U.S. Securities and Exchange Commission Chairman Christopher Cox should turn aside pleas by banks to suspend the accounting rule blamed for contributing to the credit crisis, investor and consumer groups said.
Easing the so-called fair-value rule would ``jeopardize already fragile investor confidence,'' the Council of Institutional Investors and the Consumer Federation of America wrote to Cox today. Fair-value, which requires companies to assess investments each quarter and report declines in values, ``helped expose'' weak credit and didn't cause the crisis, the groups said. The Center for Audit Quality and the CFA Institute also signed the letter.
The American Bankers Association has asked Cox to override guidance the Financial Accounting Standards Board released Oct. 10 on how to value assets in inactive markets, without changing the rule. FASB, which sets U.S. accounting rules, didn't adequately address the issue, the ABA wrote three days later.

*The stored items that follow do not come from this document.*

We ran AMSET (on r2SCAN's bands) on samarium scandate (SmScO3) [Pnma] and found that its electron drift mobility in the photodiode is 7.5 cm²/Vs and its hole drift mobility in the photodiode is 4.8 cm²/Vs.
We ran r²SCAN on ScAsS [Pnma] and found that its bulk modulus is 54 GPa.
We ran r²SCAN on α-tantalum hemicarbide [P-3m1] and found that its magnetic moment is 0.00 μ_B/atom.
We ran r²SCAN on the (100) surface of CdAs2 [I4122] and found that its surface energy γ is 0.54 J m-2.
We ran r2SCAN's bands fitted to HSE06's (with spin-orbit coupling) on Sc3InS6 [C2/c] (temperature: 900, bands: hse06, doping: 19) and found that its HSE06+SOC band gap of the bands used (negative for band overlap) is 2.19 eV.
Measurements on ZnSnP2 (I-42d) find a band gap of 1.67 eV (295 K, band-to-band photoluminescence). When chalcopyrite zinc tin phosphide is calculated with evGW0, the theoretical band gap Eg is 1.80 eV.
When Hf2ZrN2 [R-3m] is calculated with r²SCAN, the density ρ is 11.25 g/cc, the decomposition energy ΔEd (compound minus competing phases) is 5 meV atom⁻¹ and the DOS at EF is 0.27 per eV per atom.
When Li2ThTe3 [C2/m] is calculated with HSEsol, the theoretical band gap Eg is 1.75 eV.
In the lab, Ba5In4Te4S7 (Imm2) shows a band gap of 2.13 eV (optical absorption edge). We ran HSE on Ba5In4Te4S7 [Imm2] and found that its theoretical smallest direct gap is 2.05 eV.
Measurements on TbFeO3 (Pnma) find a volume of 11.39 Å³/atom (diffraction). We ran r2SCAN+U on TbFeO3 [Pnma] and found that its V/N is 11.3 Å³/atom.
We ran HSE on LuBiO3 [R3c] and found that its theoretical band gap Eg is 4.25 eV.
When Ba2VN3 [Cmce] is calculated with r²SCAN, the max. principal κL (300 K, BTE, r2SCAN) is 2.94 W m-1 K-1.
When CaAgZn [Pnma] is calculated with r²SCAN, the formation enthalpy is -0.30 eV atom⁻¹.
When HfV2O6 [C2/m] is calculated with r2SCANh (remark: the magnetic order is undecided), the magnetic moment is 0.00 μ_B/atom.
When Mo3N2 [R-3m] is calculated with Boltzmann equation in r2SCAN, the off-diagonal fraction κOD/κL at 300 K (BTE, r2SCAN) is 0.95 % and the mean relative phonon linewidth at 300 K (r2SCAN) is 1.3 %.
We ran HSEsol on Al2SnTe [I-42d] and found that its low-frequency dielectric constant is 13.0.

Lawmakers and companies including insurer American International Group Inc. (AIG:US) say the fair-value rule exacerbates the credit crisis by forcing banks to write down assets they have no intention of selling to fire-sale prices. Proponents, including FASB, say fair-value adds to transparency and gives investors more information about public companies.

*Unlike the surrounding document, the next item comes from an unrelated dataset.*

DFT results

monoclinic ordered InP0.375As0.625 in Pm, No. 6 (Pm order with 33% unlike pairs) was studied in DFT (r2SCAN), where its formation enthalpy equals -0.38 eV/atom.
Within DFT (PBEsol), rhombohedral Ti2RuFeO6 in R3, No. 146 is found to have a calculated minimum direct band gap of 0.599 eV.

The consumer groups argued ``it is imperative at this critical juncture that we not engage in activities that would further obscure reality from investors and do more to damage the confidence in the marketplace.''
As part of a $700 billion bank rescue plan, which lets the Treasury buy mortgage securities and stakes in banks, the SEC must study the relationship between fair-value and the health of financial institutions.
The Council of Institutional Investors represents pension funds with more than $3 trillion in assets. The Center for Audit Quality and the CFA Institute represent accountants and financial consultants. The Consumer Federation of America is an advocacy group. All four organizations are based in Washington except the Charlottesville, Virginia-based CFA Institute.
SEC spokesman John Nester declined to comment on the letter.